He said he spent $500,000 in fire code fixes, another $400,000 defending himself against an employee’s lawsuit and faced buying a multimillion “scrubber” to comply with emissions law. He also battled with the Environmental Protection Agency over pollution issues at his Laguna Niguel-based company.

“They simply grind away until you either quit or they find methods of bringing serious charges or fines that force you to close,” he wrote.

Local and federal officials said Clark was in compliance with all laws and rejected the claim they were to blame for his demise.

Clark, who opened his company in 1961, revolutionized the surfboard in 1958 when he and surfing pioneer Hobie Alter poured resin over foam to create an all-foam board.
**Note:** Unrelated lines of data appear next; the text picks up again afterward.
Relaxed structures: HfTa2NbC4

A uniaxial stress strained HfTa2NbC4 along [100]. Positive strain is tensile. Indices refer to the conventional cell of the ordered crystal (Cmmm). On the tetragonal axes of the simpler crystal in which Nb and Hf aren't told apart, [100] is of the type <100>. The atoms and the rest of the lattice relaxed, so that the only stress is the imposed one.

HfTa2NbC4 (Cmmm), relaxed in r2SCAN+rVV10 (VASP):
{"group": "Cmmm", "cell": {"a": 6.367, "b": 9.005, "c": 3.18}, "sites": [["C", "4h", 0.2466, 0.5, 0.5], ["C", "4i", 0, 0.2515, 0], ["Hf", "2a", 0, 0, 0], ["Nb", "2b", 0, 0.5, 0], ["Ta", "4f", 0.25, 0.25, 0.5]]}

HfTa2NbC4 (Cmmm), -3% uniaxial strain along [100], relaxed in PBE (VASP):
{"group": "Cmmm", "cell": {"a": 6.198, "b": 9.066, "c": 3.225}, "sites": [["C", "4h", 0.246, 0.5, 0.5], ["C", "4i", 0, 0.2519, 0], ["Hf", "2a", 0, 0, 0], ["Nb", "2b", 0, 0.5, 0], ["Ta", "4f", 0.25, 0.25, 0.5]]}

HfTa2NbC4 (Cmmm), -1.5% uniaxial strain along [100], relaxed in PBE (VASP):
{"group": "Cmmm", "cell": {"a": 6.294, "b": 9.053, "c": 3.207}, "sites": [["C", "4h", 0.246, 0.5, 0.5], ["C", "4i", 0, 0.2518, 0], ["Hf", "2a", 0, 0, 0], ["Nb", "2b", 0, 0.5, 0], ["Ta", "4f", 0.25, 0.25, 0.5]]}

HfTa2NbC4 (Cmmm), +1.5% uniaxial strain along [100], relaxed in PBE (VASP):
{"group": "Cmmm", "cell": {"a": 6.485, "b": 9.014, "c": 3.175}, "sites": [["C", "4h", 0.2462, 0.5, 0.5], ["C", "4i", 0, 0.2517, 0], ["Hf", "2a", 0, 0, 0], ["Nb", "2b", 0, 0.5, 0], ["Ta", "4f", 0.25, 0.25, 0.5]]}

HfTa2NbC4 (Cmmm), +3% uniaxial strain along [100], relaxed in PBE (VASP):
{"group": "Cmmm", "cell": {"a": 6.581, "b": 8.995, "c": 3.16}, "sites": [["C", "4h", 0.2463, 0.5, 0.5], ["C", "4i", 0, 0.2517, 0], ["Hf", "2a", 0, 0, 0], ["Nb", "2b", 0, 0.5, 0], ["Ta", "4f", 0.25, 0.25, 0.5]]}

HfTa2NbC4 (Cmmm), +3% uniaxial strain along [100], relaxed in r2SCAN+rVV10 (VASP):
{"group": "Cmmm", "cell": {"a": 6.558, "b": 8.964, "c": 3.15}, "sites": [["C", "4h", 0.2469, 0.5, 0.5], ["C", "4i", 0, 0.2514, 0], ["Hf", "2a", 0, 0, 0], ["Nb", "2b", 0, 0.5, 0], ["Ta", "4f", 0.25, 0.25, 0.5]]}

HfTa2NbC4 (Cmmm), +3% uniaxial strain along [100], other dimensions held, relaxed in PBE (VASP):
{"group": "Cmmm", "cell": {"a": 6.581, "b": 9.035, "c": 3.191}, "sites": [["C", "4h", 0.2463, 0.5, 0.5], ["C", "4i", 0, 0.2518, 0], ["Hf", "2a", 0, 0, 0], ["Nb", "2b", 0, 0.5, 0], ["Ta", "4f", 0.25, 0.25, 0.5]]}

The foam boards were durable, but had better flexibility than wooden boards that had previously been the hobby’s standard.

“He was kind of like the father figure and this came out of absolutely nowhere,” said Chas Wickwire, who custom makes about 500 boards a year out of his Westminster factory. “He took us all, put us in the back of a wagon and basically drove off the cliff.”

The most practical surfers said they would take better care of their existing boards, which can last up to 10 years with excellent care — but much less without it.

“I’m hanging onto my good one as long as I can to make it last,” said Mauro, also an avid surfer. “I’m taking my board out of my car every day now and storing it in a nice cool place and washing it off after every ride.”